Conference Strands

  • Conference Strands

    All sessions, workshops, and bursts are submitted to unique topic strands developed by the Program Committee:

    Designing Learning Experiences

    The Designing Learning Experiences strand offers opportunities to inform effective teaching practice. This strand focuses on the intersection among worthwhile tasks, purposeful questioning, and supporting productive struggle with a focus on mathematical processes and practices. Sessions in this strand will explore how effective teaching can move students toward deeper understanding of important mathematical ideas.
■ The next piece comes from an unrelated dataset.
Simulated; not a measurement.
{"formula": "SrMoO4", "space_group": "I4_1/a", "property": "relaxed structure and ground state", "method": {"name": "r²SCAN+D3", "program": "dft", "in_general": "The crystal is relaxed with density functional theory in a plane-wave PAW code, using r²SCAN+D3, with spin. That is r²SCAN, a meta-GGA functional, with the D3(BJ) correction for dispersion forces. DFT starts from a learned potential's guess (PET-MAD or PET-OMat) where that lies near the starting structure, and from the starting structure too where the guess goes far. A few collinear magnetic orders are tried wherever a moment survives, and the relaxation keeps the starting symmetry unless such an order lowers it. All this is at 0 K, for perfectly ordered crystals, without zero-point energy, spin–orbit coupling or a Hubbard U. D3 adds an attraction between pairs of atoms, whose strength goes by their elements and their numbers of neighbours. It is used with Becke–Johnson damping and without its three-body term. D4 has one, but its pair terms differ too, since they depend on charges and have other fitted numbers. In the binding between layers, chains or molecules, that difference outweighed the triples in about half of 38 crystals that we compared. For some elements the pairs' strength can change abruptly with the number of neighbours, which put steps of up to 75 meV per atom in the energies of their measured crystals as we scaled the cells. Such steps turned up with Cr, Mn, Fe, Co, Ni, Ge, Mo, Tc, Ru, Pd, In, Sn, W, Re, Tl and Pb, though seldom with some of them."}, "notes": ["The dispersion term of r²SCAN+D3 can change abruptly with an atom's number of neighbours. As we scaled measured crystals' cells, this put steps of up to 13 meV per atom in the energies of some with Mo. We didn't check this crystal or its elements' references for such a step. One could make its cell and energy wrong."], "values": {"volume_Å3_per_atom": 14.43, "density_g_per_cm3": 4.75, "formation_energy_eV_per_atom": -2.788, "band_gap_eV": 4.16, "least_direct_gap_eV": 4.16, "magnetic_order": "none"}, "structure": {"origin_choice": 2, "cell": {"a": 5.39, "c": 11.921}, "sites": [["Sr", "4a", 0, 0.25, 0.125], ["Mo", "4b", 0, 0.25, 0.625], ["O", "16f", 0.1394, 0.0135, 0.7069]], "relaxed_in": "r²SCAN+D3", "starting_structure": "a measured one from the Crystallography Open Database", "before_relaxation": {"space_group": "I4_1/a", "origin_choice": 2, "cell": {"a": 5.395, "c": 12.026}, "sites": [["Sr", "4a", 0, 0.25, 0.125], ["Mo", "4b", 0, 0.25, 0.625], ["O", "16f", 0.1354, 0.0127, 0.7067]]}}, "measured": ["Measured at an unlisted temperature: a = 5.395 Å and c = 12.026 Å (Bernuy-Lopez et al., Chemistry of Materials, 2007; COD 4001303). The relaxed volume is 1.1% smaller. In the measured cell, the relaxed fractional coordinates put every atom within 0.03 Å of its measured place."], "notes_on_the_results": {"notes": ["Relaxed SrMoO₄: space group I4_1/a, 12 atoms in the primitive cell, 14.43 Å³ per atom, 4.75 g/cm³", "Neighbours: Sr has 8 O (4 at 2.57 and 4 at 2.60 Å) [SrO₈ triangular dodecahedron]. Mo has 4 O at 1.77 Å [MoO₄ tetrahedron]. O has 1 Mo at 1.77 Å and 2 Sr at 2.57 and 2.60 Å. The shortest Sr–Mo distance is 3.81 Å.", "Formation energy: −2.788 eV per atom, from fcc Sr (space group Fm-3m, ferromagnetic in r²SCAN+D3, unlike the real metal; the moments lower it by about 8 meV per atom), bcc Mo (space group Im-3m) and O₂ molecules.", "Magnetism: no moments survive from a start with parallel spins.", "Band gap (r²SCAN+D3): 4.16 eV, direct, at Γ."]}, "run_times": {"this_calculation": ["r²SCAN+D3 single point, 2 runs (12 atoms): 13 s (75 k-points, spin-polarised) and 18 s (245 k-points) on 4 vCPUs (Intel Xeon).", "r²SCAN+D3 relaxation (12 atoms, 75 k-points, 5 steps): 18 s on 4 vCPUs (Intel Xeon).", "r²SCAN+D3 single point with band energies, 2 runs (12 atoms, 75 k-points): 3 s (bands at 3 k-points) and 7 s (bands at 49 k-points) on 4 vCPUs (Intel Xeon).", "s-dftd3, D3 dispersion energies at several volumes (12 atoms): 1 s on 4 vCPUs (AMD EPYC).", "Together these used 4.0 vCPU-minutes."]}}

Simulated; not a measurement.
{"formula": "Sc3Pd2Si3", "space_group": "Cmcm", "property": "optical response and colour of a metal", "method": {"name": "r²SCAN", "program": "dft", "known_error": "In our tests on 21 metals, its reflectance near 633 nm missed the measured one by 4 percentage points in the median, but by 19 to 28 in copper, TiN and AuAl₂, and in an earlier test by 38 in VN."}, "notes": ["The spectrum is that of independent particles, without local fields or spin–orbit coupling. The free electrons' damping isn't calculated, but taken as 0.1 eV. The transitions between bands are smeared by 0.1 eV, and their lifetimes, which would smooth peaks and dips, are left out.", "A reflectance is a flat surface's at normal incidence, and the colour is that of its mirror reflection in daylight. They and ε are means over polarisations. The film is free-standing and has that mean ε, and the sunlight is AM1.5G. The sphere is far smaller than the wavelength, and a value for a range is a mean over photon energy.", "The lowest plasmon is taken as the first energy at which ε₁ rises through zero with an ε₂ under 2, or under 5 if that zero is sharp. The strongest peak of energy loss can lie far higher. Over 8 eV ε₁ often grazes zero, so the plasmon can be many eV wide, and another zero could have counted. Its energy hasn't been tested against measurement."], "values": {"unscreened_plasma_energy_of_free_electrons_eV": 2.61, "least_unscreened_plasma_energy_over_polarisations_eV": 1.63, "polarisation_of_plasmon_and_onset": "along a", "lowest_plasmon_eV": 16.34, "interband_onset_eV": null, "reflectance_percent": {"450 nm": 43, "550 nm": 49, "633 nm": 49, "650 nm": 49}, "permittivity_at_633_nm": {"ε1": 2.9, "ε2": 18}, "interband_ε2": {"0.5 eV": 56, "0.75 eV": 37, "1 eV": 28, "1.25 eV": 21, "1.5 eV": 20, "2 eV": 17, "3 eV": 11, "5 eV": 9.3}, "colour_CIELAB": {"L*": 75, "a*": -2, "b*": 5, "C*": 5}, "sunlight_absorbed_by_an_opaque_piece_percent": 49, "daylight_through_a_10_nm_film_percent": 27, "width_of_hyperbolic_range_eV": 0.0, "absorption_of_a_small_sphere_in_water_um2_per_um3": {"400 to 700 nm": 16, "700 to 1350 nm": 5.9}, "mean_interband_ε2_from_800_to_2500_nm": 30}, "structure": {"cell": {"a": 4.056, "b": 10.133, "c": 13.256}, "sites": [["Sc", "4c", 0, 0.1459, 0.25], ["Sc", "8f", 0, 0.4227, 0.1132], ["Pd", "8f", 0, 0.2852, 0.5923], ["Si", "4c", 0, 0.853, 0.25], ["Si", "8f", 0, 0.1027, 0.0418]], "relaxed_in": "r²SCAN", "starting_structure": "a calculated one from the Open Quantum Materials Database"}, "ground_state": {"method": "r²SCAN", "program": "dft", "energy_above_hull_meV_per_atom": 5, "magnetic_order": "none"}, "notes_on_the_results": {"notes": ["The free electrons' plasma energy is 2.61 eV (3.0 along a, 3.0 along b and 1.6 along c). The plasmon is given for light polarised along a, where the crystal conducts best. That polarisation's ε₁ first rises through zero at 0.92 eV, but with an ε₂ of 20 that is too damped to count as a plasmon. The lowest zero that is sharp, or has little loss, is the plasmon at 16.34 eV.", "For light polarised along a, the ε₂ of the transitions between bands is already over 1 at 0.3 eV, the lowest energy that is looked at, so no onset is given. A clear window, in which it stays under 1 just above the plasmon, is looked for only where the plasmon lies under 5 eV.", "The absorption of a small sphere of it in water has no strong, clear peak between 0.5 and 5 eV, but rises to 48 μm² per μm³ by 5 eV. The sphere's plasmon needs ε₁ near −3.5 and a small ε₂.", "From 0.3 eV, the lowest energy that is looked at, to 1.31 eV, ε₁ is negative for one polarisation and positive for another, and that is the widest of several such stretches. But to count as hyperbolic it has to be larger in size than ε₂ in both, and no such range is 0.05 eV wide. Within that stretch it comes nearest at 0.30 eV, where ε is −27 + 67i along a, −30 + 99i along b and 61 + 82i along c."]}, "run_times": {"this_property": ["r²SCAN single point with independent-particle optics (16 atoms, 288 k-points, 144-point k-mesh for the optics, 213 bands, k·p interpolation between the k-points): 57 s on 16 vCPUs (AMD EPYC)."]}}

    Dismantling Barriers: Promoting Equity and Access

    Sessions in this strand will focus on dismantling barriers that have kept students from using mathematics to improve their own lives and the lives of their communities. Participants will examine structural barriers (e.g., racism, sexism, language barriers, lack of accommodations, and others) that disproportionately impact students' and their communities' experience of learning mathematics, on a personal, classroom, school, district, state, or national level. Sessions may focus on engaging in the cultures, communities, and families of our students to improve classroom outcomes as well as on examining instructional practice and programs that are effective for all students, and in particular students who may have been denied access to educational opportunities in any way for any reason, which has limited their mathematics learning.
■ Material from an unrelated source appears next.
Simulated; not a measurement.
{"formula": "Ni15Cu4Zn", "space_group": "P4/mmm", "property": "relaxed structure and formation energy", "method": {"name": "r²SCAN", "program": "dft", "known_error": "On magnetic metals in our tests, it missed measured formation enthalpies by 0.08 eV per atom and volumes by 2% on average. Its competing phases and elements may have used any of our builds. Put on one zero, their energies agreed within 0.13 meV per atom in nine of ten, but about one magnetic run in fifty ended in another state."}, "notes": ["A learned potential took the relaxation's first steps, and DFT finished it. No distortion of lower symmetry was looked for, except any that an order of spins or orbitals brings, so the crystal may be unstable against one.", "The hull is built from a list of measured and predicted phases of these elements, in the same method. Most of those were relaxed by a learned potential and then loosely by DFT, which in a few left the potential's cell as it was.", "In our tests the cohesive energies of 22 transition metals missed by 0.4 eV per atom on average, and a compound carries its elements' errors in proportion.", "The states at the Fermi level are averaged over about 0.1 eV.", "A label such as Ni1 counts that element's sites, in the structure's order.", "The formation energy is relative to ferromagnetic fcc Ni, fcc Cu and hcp Zn.", "Our list of phases has no other structure of this formula, so none was compared.", "r²SCAN can give a metal moments that are too large, or that the real one lacks, and can choose the wrong order."], "structure": {"cell": {"a": 3.504, "c": 17.529}, "sites": [["Ni", "1a", 0, 0, 0], ["Ni", "2e", 0, 0.5, 0.5], ["Ni", "2g", 0, 0, 0.2013], ["Ni", "2g", 0, 0, 0.4005], ["Ni", "4i", 0, 0.5, 0.1018], ["Ni", "4i", 0, 0.5, 0.3009], ["Cu", "2h", 0.5, 0.5, 0.2012], ["Cu", "2h", 0.5, 0.5, 0.4004], ["Zn", "1c", 0.5, 0.5, 0]], "relaxed_in": "r²SCAN", "before_relaxation": {"source": "a calculated one from the Alexandria database", "space_group": "P4/mmm", "cell": {"a": 3.546, "c": 17.726}, "sites": [["Ni", "1a", 0, 0, 0], ["Ni", "2e", 0, 0.5, 0.5], ["Ni", "2g", 0, 0, 0.2013], ["Ni", "2g", 0, 0, 0.4012], ["Ni", "4i", 0, 0.5, 0.1019], ["Ni", "4i", 0, 0.5, 0.3008], ["Cu", "2h", 0.5, 0.5, 0.2014], ["Cu", "2h", 0.5, 0.5, 0.4], ["Zn", "1c", 0.5, 0.5, 0]]}}, "values": {"formation_energy_eV_per_atom": 0.022, "energy_above_hull_meV_per_atom": 48, "cohesive_energy_eV_per_atom": 4.32, "band_gap_eV": 0.0, "states_at_fermi_level_per_eV_per_atom": 0.8, "unenhanced_sommerfeld_coefficient_mJ_per_K2_per_mol_of_atoms": 1.88, "density_g_per_cm3": 9.26, "volume_Å3_per_atom": 10.76, "magnetic_order": "ferromagnetic", "kind_of_order_is_decided_in_this_method": true, "net_moment_μB_per_formula_unit": 8.23, "dimensions_of_bonding": 3, "is_polar": false, "nearest_neighbours_Å": {"Ni–Cu": 2.47, "Ni–Ni": 2.47, "Ni–Zn": 2.48}, "neighbours": {"Ni1": "4 Zn at 2.48 Å and 8 Ni at 2.50 Å [cuboctahedron]", "Ni2, Ni3, Ni4 and Ni6": "8 Ni at 2.47 to 2.48 Å and 4 Cu at 2.47 to 2.48 Å [cuboctahedron]", "Ni5": "2 Cu at 2.47 Å, 8 Ni (2 at 2.47, 4 at 2.48 and 2 at 2.50 Å) and 2 Zn at 2.50 Å [cuboctahedron]", "Cu1 and Cu2": "12 Ni at 2.47 to 2.48 Å [cuboctahedron]", "Zn": "12 Ni (4 at 2.48 and 8 at 2.50 Å) [cuboctahedron]"}, "shortest_distances_of_other_pairs_Å": {"Cu–Cu": 3.49, "Zn–Zn": 3.5, "Cu–Zn": 3.53}, "lowest_mixture_of_other_formulas": [{"formula": "Ni", "share_of_atoms": 0.7}, {"formula": "Cu", "share_of_atoms": 0.2}, {"formula": "NiZn", "space_group": "P4/mmm", "share_of_atoms": 0.1, "formation_energy_eV_per_atom": -0.254, "structure_is_from": "the Materials Project"}], "energy_above_that_mixture_meV_per_atom": 48}, "run_times": {"relaxation_and_ground_state": ["The learned potential PET-OMat, first guess at the structure, which DFT may not use (20 atoms): 8 s on 4 vCPUs (Intel Xeon).", "r²SCAN single point, 21 runs (20 atoms): from 31 s (50 k-points, spin-polarised) to 3.2 min (144 k-points, spin-polarised, light settings) on 4 vCPUs (Intel Xeon), summing to 22 min.", "r²SCAN single point, 8 runs (spin-polarised): from 11 s (20 atoms, 144 k-points, light settings) to 6.4 min (40 atoms, 81 k-points, light settings) on 16 vCPUs, summing to 16 min.", "r²SCAN relaxation, 4 runs (20 atoms, spin-polarised): from 37 s (256 k-points, 4 steps) to 2.5 min (1,024 k-points, 4 steps) on 16 vCPUs (Intel Xeon), summing to 4.7 min.", "r²SCAN single point, with its SCF unconverged, 12 runs (40 atoms, spin-polarised, light settings): from 2.7 min (81 k-points) to 26 min (72 k-points) on 16 vCPUs, summing to 1.8 h.", "r²SCAN single point, 17 runs (40 atoms, spin-polarised, light settings): from 14 min (81 k-points) to 73 min (72 k-points) on 32 vCPUs, summing to 9.0 h.", "r²SCAN single point, 2 runs (40 atoms, 72 k-points, spin-polarised, light settings): 6.7 to 8.1 min each on 16 vCPUs (Intel Xeon).", "r²SCAN single point with band energies (20 atoms, 968 k-points, bands at 130 k-points, spin-polarised): 2.1 min on 16 vCPUs (Intel Xeon).", "Together these used 330 vCPU-hours."]}}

    A Student's Journey in Mathematics

    A sound mathematics curriculum develops coherently throughout a students' school journey. A robust curriculum also encompasses solid mathematical practices while connecting and engaging students with mathematics in the real world, empowering students and improving their lives by building their critical reasoning skills. Sessions in this strand will address these components of a mathematics curriculum as well as address the question "How can teachers be supported in keeping their students' journey coherent within curriculum restraints?"

    Intentional, Effective Use of Tools and Technology

    Technology and tools are powerful resources in the math classroom when they are used purposefully to promote sense making, reasoning, and communication among students. The sessions in this strand will explore the use of tools and technology to give students access to meaningful problems, promote student discourse, encourage mathematical curiosity and inquiry, and visualize and understand mathematical ideas.
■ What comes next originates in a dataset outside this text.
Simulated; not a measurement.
{"formula": "Zr2PdAl3", "space_group": "R-3m", "property": "relaxed structure and formation energy", "method": {"name": "r²SCAN", "program": "dft", "known_error": "On alloys and other crystals with few anions or none in our tests, it missed measured formation enthalpies by 0.05 eV per atom and volumes by 1.5% on average. Its competing phases and elements may have used one too. Put on one zero, their energies agreed within 0.13 meV per atom in nine of ten, but about one magnetic run in fifty ended in another state."}, "notes": ["A learned potential took the relaxation's first steps, and DFT finished it. No distortion of lower symmetry was looked for, except any that an order of spins or orbitals brings, so the crystal may be unstable against one.", "The hull is built from a list of measured and predicted phases of these elements, in the same method. Most of those were relaxed by a learned potential and then loosely by DFT, which in a few left the potential's cell as it was.", "In our tests the cohesive energies of 22 transition metals missed by 0.4 eV per atom on average, and a compound carries its elements' errors in proportion.", "The states at the Fermi level are averaged over about 0.1 eV.", "The formation energy is relative to ω-Zr (lower in r²SCAN than its usual form), fcc Pd (ferromagnetic in r²SCAN, unlike the real metal; the moments lower that metal by about 10 meV per Pd atom) and fcc Al.", "r²SCAN can give a metal moments that are too large, or that the real one lacks, and can choose the wrong order."], "caution": "Some of these results are doubtful; see the notes after them.", "values": {"formation_energy_eV_per_atom": -0.752, "energy_above_hull_meV_per_atom": 0, "cohesive_energy_eV_per_atom": 5.13, "band_gap_eV": 0.0, "states_at_fermi_level_per_eV_per_atom": 0.51, "unenhanced_sommerfeld_coefficient_mJ_per_K2_per_mol_of_atoms": 1.21, "density_g_per_cm3": 5.89, "volume_Å3_per_atom": 17.38, "magnetic_order": "ferromagnetic", "kind_of_order_is_decided_in_this_method": true, "net_moment_μB_per_formula_unit": 1.75, "dimensions_of_bonding": 3, "is_polar": false, "nearest_neighbours_Å": {"Pd–Al": 2.6, "Zr–Al": 3.07}, "neighbours": {"Zr": "9 Al (3 at 3.07 and 6 at 3.09 Å), 4 Zr (1 at 3.08 and 3 at 3.29 Å) and 3 Pd at 3.14 Å", "Pd": "6 Al at 2.60 Å and 6 Zr at 3.14 Å [icosahedron]", "Al": "2 Pd at 2.60 Å, 4 Al at 2.68 Å and 6 Zr (2 at 3.07 and 4 at 3.09 Å) [icosahedron]"}, "lowest_mixture_of_other_formulas": [{"formula": "Zr6Pd7Al16", "space_group": "Fm-3m", "share_of_atoms": 0.396, "formation_energy_eV_per_atom": -0.799, "structure_is_from": "the Materials Project"}, {"formula": "Zr6Al7", "space_group": "R-3m", "share_of_atoms": 0.391, "formation_energy_eV_per_atom": -0.558, "structure_is_by_analogy": true}, {"formula": "ZrPdAl", "space_group": "P-62c", "share_of_atoms": 0.213, "formation_energy_eV_per_atom": -0.801, "structure_is_by_analogy": true}], "energy_above_that_mixture_meV_per_atom": -47}, "structure": {"cell": {"a": 5.361, "c": 12.569}, "sites": [["Zr", "6c", 0, 0, 0.3775], ["Pd", "3a", 0, 0, 0], ["Al", "9d", 0.5, 0, 0.5]], "relaxed_in": "r²SCAN", "before_relaxation": {"source": "a guess, made by putting other elements into another crystal's structure, and relaxing or resizing it with learned potentials", "space_group": "R-3m", "cell": {"a": 5.319, "c": 12.61}, "sites": [["Zr", "6c", 0, 0, 0.3741], ["Pd", "3a", 0, 0, 0], ["Al", "9d", 0.5, 0, 0.5]]}}, "notes_on_the_results": {"notes": ["Another structure of this formula, one built by analogy with a form of Hf₂PdAl₃, in space group P6_3/mmc, lies 4 meV per atom below the crystal, which counts as a tie, and has nearly the same volume.", "The relaxed crystal is itself among the listed phases, one built by analogy with a form of Hf₂CuAl₃."]}, "run_times": {"relaxation_and_ground_state": ["The learned potential PET-MAD, first guess at the structure, which DFT may not use (6 atoms): 10 s on 4 vCPUs (Intel Xeon).", "r²SCAN single point, 8 runs: from 7 s (6 atoms, 7×7×7 k-mesh, light settings) to 19 s (6 atoms, 1,024 k-points, spin-polarised) on 4 vCPUs (AMD EPYC), summing to 93 s.", "r²SCAN single point, 7 runs (spin-polarised): from 11 s (12 atoms, 200 k-points, light settings) to 26 s (24 atoms, 256 k-points) on 16 vCPUs (AMD EPYC), summing to 2.0 min.", "r²SCAN relaxation, 4 runs (spin-polarised, 5 steps): from 8 s (6 atoms, 7×7×7 k-mesh) to 28 s (24 atoms, 98 k-points) on 16 vCPUs (AMD EPYC), summing to 73 s.", "r²SCAN single point (12 atoms, 200 k-points, spin-polarised, light settings): 28 s on 4 vCPUs (AMD EPYC).", "r²SCAN single point, 2 runs (12 atoms, spin-polarised, light settings): 21 s (200 k-points) and 23 s (216 k-points) on 16 vCPUs (AMD EPYC).", "r²SCAN single point with band energies (6 atoms, 1,024 k-points, bands at 247 k-points, spin-polarised): 16 s on 16 vCPUs (AMD EPYC).", "Together these used 77 vCPU-minutes."]}}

    Assessments should drive everything that happens in classrooms, including the choices teachers make about instruction and tasks. Teachers, teacher leaders, math specialists/coaches, researchers, and administrators all have roles to play in designing, supporting, and making use of effective and efficient assessment practices. Assessment includes testing but is much more than that. Sessions in this strand will address questions such as: What supports do teachers need in order to use student thinking in their planning and instruction? How can we get better at assessing things like students' dispositions, thinking, and reasoning skills (mathematical practices)? How can we get better at assessing the extent to which our tasks meet our goals, engage our students in thinking deeply, and so on? How can we get better at using assessments to inform students about their learning?

    Professionalism: Building Capacity, Collaboration, and Leadership

    This strand is for all math educators—teachers, principals, coaches, specialists, researchers, and professors. What practices, structures, and supports empower teachers to develop their craft? Sessions in this strand will explore topics such as growing leaders within schools, districts, and regions; establishing and supporting professional learning communities; leveraging our positions to advocate for all our students; and developing mathematical and pedagogical knowledge for all teachers.

    STEM: Where's the M?

    In this strand, mathematics is not subordinate. Minimally, high-quality STEM instruction requires deep content and pedagogical-content knowledge in mathematics, as well as the ability to integrate and make connections among the sciences while incorporating technology and the processes of engineering in rich, real-world contexts and applications. In essence, STEM teaching is quality teaching and learning where students are engaged in significant real-world explorations, problem solving, and mathematical modeling. The focus of this strand will involve non-trivial mathematics integrated with Science, Technology, Engineering, and perhaps other disciplines.